District of North Vancouver Mayor Jack Little

 “Jobs move to where the people are, which in this transit approach is to move people to where the jobs are. This is further addressing the issue of sprawl. This is not solving the problem. This is not letting the economic city change so Surrey can become the regional economic centre we need it to be. This is going to work against it, so these areas become bedroom communities for Vancouver, and I won’t be supporting it.”

North Vancouver Mayor Linda Buchanan

” I don’t buy the argument expansion of the skytrain would contribute to the sprawl in other areas. If we can build more housing for people in our communities, it would be helpful but the reality is, it’s not there. It’s not coming fast enough and people are moving fast away so we need to provide them alternative ways to move to other regions. I support that the 3 mayors from Surrey and the Langleys want to see this moving forward, but I personally believe we need to stick to the $1.63 billion for this section of the expansion to Langley.”

Township of Langley Mayor / Board Jack Froese

“Langley has been waiting for really significant transportation to move our people back and forth. It has to happen in pieces, we can’t afford to do it all at once. We need to have an efficient transportation system that will move them.
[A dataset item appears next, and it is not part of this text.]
Computed values

r2SCAN+rVV10 with HSE06 band edges predicts that interstitial H in AlSb (space group F-43m) (in the growth that favours it most, with chemical potentials relative to the elements of -0.71 eV for H) (remark: not checked against measurements) has a defect formation energy of the +1 charge state for E_F at the valence band edge of 1.33 eV, a defect formation energy of the 0 charge state for E_F at the valence band edge of 2.49 eV, a defect formation energy of the -1 charge state for E_F at the valence band edge of 2.65 eV and a defect formation enthalpy with the Fermi energy at midgap of 1.77 eV. r2SCAN+rVV10 with HSE06 band edges gives a B(Se) center in 2H-MoSe2 (in the growth that favours it most, with chemical potentials relative to the elements of -0.07 eV for B and -0.51 eV for Se) (remark: not checked against measurements) a defect formation energy of the 0 charge state for E_F at the valence band edge of 3.08 eV, a defect formation energy of the -1 charge state for E_F at the valence band edge of 3.38 eV and a defect formation enthalpy with the Fermi energy at midgap of 2.68 eV. r2SCAN with HSE06 band edges predicts that a Mo(i) center in zinc-blende CdS (space group F-43m, #216) (in the growth that favours it most, with chemical potentials relative to the elements of 0 eV for Mo) (remark: a lower state may be missing; not checked against measurements) has a defect formation energy of the +2 charge state for E_F at the valence band edge of 0.71 eV and a defect formation energy of the +1 charge state for E_F at the valence band edge of 2.16 eV. HSE06 hybrid DFT predicts that a Hf(C) center in zinc-blende SiC (with the pure elements as reservoirs) (remark: a hybrid suits this metal reservoir poorly; not checked against measurements) has a defect formation energy of the 0 charge state for E_F at the valence band edge of 9.32 eV. r2SCAN with HSE06 band edges predicts that a Ru(Be) center in wurtzite BeO (space group P63mc, #186) (in the growth that favours it most, with chemical potentials relative to the elements of 0 eV for Ru and -4.16 eV for Be) (remark: not converged with the cell's size; not checked against measurements) has a defect formation energy of the +1 charge state for E_F at the valence band edge of 1.45 eV, a defect formation energy of the 0 charge state for E_F at the valence band edge of 5.45 eV, a defect formation energy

Not only are we talking about the population increasing South of the Fraser with half a million people coming in, but the job increase in downtown Vancouver as well, as those people need to get there efficiently. We don’t want to bog down our roads by clogging them with cars. I’m hopeful as Langley has supported the Evergreen project,  I really hope the Mayors will support this because it doesn’t just affect Langley it affects the region.”

Surrey Mayor Doug McCallum

“I think I can speak for the two Langleys, I have always recognized in this region that we need to all work together, we all have priorities and I have supported them my past, being Chairman of Translink and making sure all areas get better transportation in their communities whether they’re small, medium or large. This particular project we’re working on now is in the ten year Translink plan. It doesn’t stop any of the other cities moneys or projects that are in the ten year plan. We’re not asking to go outside of any parameters  that was passed. For Surrey we will request to stay within this $3.55 billion dollars, and so a lot of the talk I’m hearing around the table is, thinking we’re going to go out of that at the expense of the other cities. We have no intention of doing that, we’re gonna stay within the ten year plan the mayors approved. In that ten year plan is your projects. This isn’t going to affect them at all, it’s just our part of that ten year plan.


New Westminster Mayor / Chair Jonathan Cote

“No doubt I have struggled with this previous change of direction, still believe the previous plan of LRT would’ve had a lot of benefits south of the Fraser River. But to me, given some of the change in direction, I think the work Translink has done over the last couple of months has demonstrated the revised plan is a very good transit project. It drives more transit riders, has a strong business case comparable to Evergreen and Canada line, and puts us in a solid footing. To me, that was the main thing I was looking for to really convince me whether we should be making a significant change.”

By a majority, the Mayors voted to move forward with extending the skytrain to Fleetwood.

Translink is now expected to present its next business case by January 2020.